● **Required work**
Could you restate every line of the data word for word?

● **Data excerpts**
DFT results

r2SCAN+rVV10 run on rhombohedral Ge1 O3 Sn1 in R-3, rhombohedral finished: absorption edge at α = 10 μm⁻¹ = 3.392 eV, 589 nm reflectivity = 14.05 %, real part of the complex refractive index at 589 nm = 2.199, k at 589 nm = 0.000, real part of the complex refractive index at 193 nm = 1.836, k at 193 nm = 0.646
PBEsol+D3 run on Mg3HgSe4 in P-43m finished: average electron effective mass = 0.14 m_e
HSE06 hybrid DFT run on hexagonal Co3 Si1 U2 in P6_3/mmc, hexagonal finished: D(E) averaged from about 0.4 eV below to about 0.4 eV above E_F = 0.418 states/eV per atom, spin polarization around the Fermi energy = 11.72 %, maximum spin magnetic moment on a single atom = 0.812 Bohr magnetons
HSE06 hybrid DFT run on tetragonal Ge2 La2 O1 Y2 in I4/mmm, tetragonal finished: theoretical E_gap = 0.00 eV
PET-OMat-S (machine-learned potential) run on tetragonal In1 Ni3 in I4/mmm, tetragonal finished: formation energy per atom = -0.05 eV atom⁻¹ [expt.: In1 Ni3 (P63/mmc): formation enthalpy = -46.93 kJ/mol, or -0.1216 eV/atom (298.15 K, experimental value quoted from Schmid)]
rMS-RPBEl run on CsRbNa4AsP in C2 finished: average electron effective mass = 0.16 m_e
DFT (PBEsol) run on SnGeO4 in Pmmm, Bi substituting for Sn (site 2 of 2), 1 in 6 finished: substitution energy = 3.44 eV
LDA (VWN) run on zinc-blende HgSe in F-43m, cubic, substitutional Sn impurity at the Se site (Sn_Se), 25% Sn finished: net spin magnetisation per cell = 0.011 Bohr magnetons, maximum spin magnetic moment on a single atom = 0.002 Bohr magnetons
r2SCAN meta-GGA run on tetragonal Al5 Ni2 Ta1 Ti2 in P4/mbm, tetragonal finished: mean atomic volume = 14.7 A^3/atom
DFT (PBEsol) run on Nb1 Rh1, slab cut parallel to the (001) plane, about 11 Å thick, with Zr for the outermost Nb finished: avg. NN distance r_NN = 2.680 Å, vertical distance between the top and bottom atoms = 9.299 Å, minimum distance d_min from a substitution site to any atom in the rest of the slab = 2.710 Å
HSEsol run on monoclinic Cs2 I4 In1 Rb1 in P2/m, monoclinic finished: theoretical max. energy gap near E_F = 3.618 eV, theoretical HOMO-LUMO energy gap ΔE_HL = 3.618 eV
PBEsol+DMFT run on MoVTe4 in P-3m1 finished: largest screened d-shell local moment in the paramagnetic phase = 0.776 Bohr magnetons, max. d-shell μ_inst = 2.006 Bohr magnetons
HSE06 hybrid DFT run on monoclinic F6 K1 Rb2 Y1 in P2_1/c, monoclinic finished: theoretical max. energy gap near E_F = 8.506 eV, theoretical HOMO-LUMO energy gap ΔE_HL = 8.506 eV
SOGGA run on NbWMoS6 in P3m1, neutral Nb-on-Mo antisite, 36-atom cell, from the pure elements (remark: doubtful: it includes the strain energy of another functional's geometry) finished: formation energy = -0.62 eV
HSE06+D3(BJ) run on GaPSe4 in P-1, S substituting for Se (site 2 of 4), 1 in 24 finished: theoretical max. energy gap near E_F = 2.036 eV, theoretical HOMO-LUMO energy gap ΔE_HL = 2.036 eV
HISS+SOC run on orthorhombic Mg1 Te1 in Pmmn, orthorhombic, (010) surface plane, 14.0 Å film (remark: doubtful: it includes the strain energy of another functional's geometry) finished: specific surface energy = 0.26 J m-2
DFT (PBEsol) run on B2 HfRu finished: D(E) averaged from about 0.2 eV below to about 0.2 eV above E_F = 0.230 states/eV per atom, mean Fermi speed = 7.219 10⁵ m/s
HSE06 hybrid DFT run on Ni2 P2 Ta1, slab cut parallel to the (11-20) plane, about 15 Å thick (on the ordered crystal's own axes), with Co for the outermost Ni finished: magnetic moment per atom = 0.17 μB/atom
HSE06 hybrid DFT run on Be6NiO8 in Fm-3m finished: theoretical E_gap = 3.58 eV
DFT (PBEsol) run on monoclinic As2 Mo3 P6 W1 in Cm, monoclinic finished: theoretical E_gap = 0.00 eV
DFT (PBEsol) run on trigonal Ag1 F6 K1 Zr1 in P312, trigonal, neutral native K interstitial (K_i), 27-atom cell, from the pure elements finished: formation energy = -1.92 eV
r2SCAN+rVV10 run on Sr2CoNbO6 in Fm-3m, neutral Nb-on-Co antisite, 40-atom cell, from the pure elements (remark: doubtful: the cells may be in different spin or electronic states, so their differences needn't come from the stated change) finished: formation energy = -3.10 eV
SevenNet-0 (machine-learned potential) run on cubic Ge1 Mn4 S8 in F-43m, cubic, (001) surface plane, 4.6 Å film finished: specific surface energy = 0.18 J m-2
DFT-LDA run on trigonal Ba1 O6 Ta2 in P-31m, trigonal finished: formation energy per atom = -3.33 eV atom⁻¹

● **Solution to the exercise**
DFT results

r2SCAN+rVV10 run on rhombohedral Ge1 O3 Sn1 in R-3, rhombohedral finished: absorption edge at α = 10 μm⁻¹ = 3.392 eV, 589 nm reflectivity = 14.05 %, real part of the complex refractive index at 589 nm = 2.199, k at 589 nm = 0.000, real part of the complex refractive index at 193 nm = 1.836, k at 193 nm = 0.646
PBEsol+D3 run on Mg3HgSe4 in P-43m finished: average electron effective mass = 0.14 m_e
HSE06 hybrid DFT run on hexagonal Co3 Si1 U2 in P6_3/mmc, hexagonal finished: D(E) averaged from about 0.4 eV below to about 0.4 eV above E_F = 0.418 states/eV per atom, spin polarization around the Fermi energy = 11.72 %, maximum spin magnetic moment on a single atom = 0.812 Bohr magnetons
HSE06 hybrid DFT run on tetragonal Ge2 La2 O1 Y2 in I4/mmm, tetragonal finished: theoretical E_gap = 0.00 eV
PET-OMat-S (machine-learned potential) run on tetragonal In1 Ni3 in I4/mmm, tetragonal finished: formation energy per atom = -0.05 eV atom⁻¹ [expt.: In1 Ni3 (P63/mmc): formation enthalpy = -46.93 kJ/mol, or -0.1216 eV/atom (298.15 K, experimental value quoted from Schmid)]
rMS-RPBEl run on CsRbNa4AsP in C2 finished: average electron effective mass = 0.16 m_e
DFT (PBEsol) run on SnGeO4 in Pmmm, Bi substituting for Sn (site 2 of 2), 1 in 6 finished: substitution energy = 3.44 eV
LDA (VWN) run on zinc-blende HgSe in F-43m, cubic, substitutional Sn impurity at the Se site (Sn_Se), 25% Sn finished: net spin magnetisation per cell = 0.011 Bohr magnetons, maximum spin magnetic moment on a single atom = 0.002 Bohr magnetons
r2SCAN meta-GGA run on tetragonal Al5 Ni2 Ta1 Ti2 in P4/mbm, tetragonal finished: mean atomic volume = 14.7 A^3/atom
DFT (PBEsol) run on Nb1 Rh1, slab cut parallel to the (001) plane, about 11 Å thick, with Zr for the outermost Nb finished: avg. NN distance r_NN = 2.680 Å, vertical distance between the top and bottom atoms = 9.299 Å, minimum distance d_min from a substitution site to any atom in the rest of the slab = 2.710 Å
HSEsol run on monoclinic Cs2 I4 In1 Rb1 in P2/m, monoclinic finished: theoretical max. energy gap near E_F = 3.618 eV, theoretical HOMO-LUMO energy gap ΔE_HL = 3.618 eV
PBEsol+DMFT run on MoVTe4 in P-3m1 finished: largest screened d-shell local moment in the paramagnetic phase = 0.776 Bohr magnetons, max. d-shell μ_inst = 2.006 Bohr magnetons
HSE06 hybrid DFT run on monoclinic F6 K1 Rb2 Y1 in P2_1/c, monoclinic finished: theoretical max. energy gap near E_F = 8.506 eV, theoretical HOMO-LUMO energy gap ΔE_HL = 8.506 eV
SOGGA run on NbWMoS6 in P3m1, neutral Nb-on-Mo antisite, 36-atom cell, from the pure elements (remark: doubtful: it includes the strain energy of another functional's geometry) finished: formation energy = -0.62 eV
HSE06+D3(BJ) run on GaPSe4 in P-1, S substituting for Se (site 2 of 4), 1 in 24 finished: theoretical max. energy gap near E_F = 2.036 eV, theoretical HOMO-LUMO energy gap ΔE_HL = 2.036 eV
HISS+SOC run on orthorhombic Mg1 Te1 in Pmmn, orthorhombic, (010) surface plane, 14.0 Å film (remark: doubtful: it includes the strain energy of another functional's geometry) finished: specific surface energy = 0.26 J m-2
DFT (PBEsol) run on B2 HfRu finished: D(E) averaged from about 0.2 eV below to about 0.2 eV above E_F = 0.230 states/eV per atom, mean Fermi speed = 7.219 10⁵ m/s
HSE06 hybrid DFT run on Ni2 P2 Ta1, slab cut parallel to the (11-20) plane, about 15 Å thick (on the ordered crystal's own axes), with Co for the outermost Ni finished: magnetic moment per atom = 0.17 μB/atom
HSE06 hybrid DFT run on Be6NiO8 in Fm-3m finished: theoretical E_gap = 3.58 eV
DFT (PBEsol) run on monoclinic As2 Mo3 P6 W1 in Cm, monoclinic finished: theoretical E_gap = 0.00 eV
DFT (PBEsol) run on trigonal Ag1 F6 K1 Zr1 in P312, trigonal, neutral native K interstitial (K_i), 27-atom cell, from the pure elements finished: formation energy = -1.92 eV
r2SCAN+rVV10 run on Sr2CoNbO6 in Fm-3m, neutral Nb-on-Co antisite, 40-atom cell, from the pure elements (remark: doubtful: the cells may be in different spin or electronic states, so their differences needn't come from the stated change) finished: formation energy = -3.10 eV
SevenNet-0 (machine-learned potential) run on cubic Ge1 Mn4 S8 in F-43m, cubic, (001) surface plane, 4.6 Å film finished: specific surface energy = 0.18 J m-2
DFT-LDA run on trigonal Ba1 O6 Ta2 in P-31m, trigonal finished: formation energy per atom = -3.33 eV atom⁻¹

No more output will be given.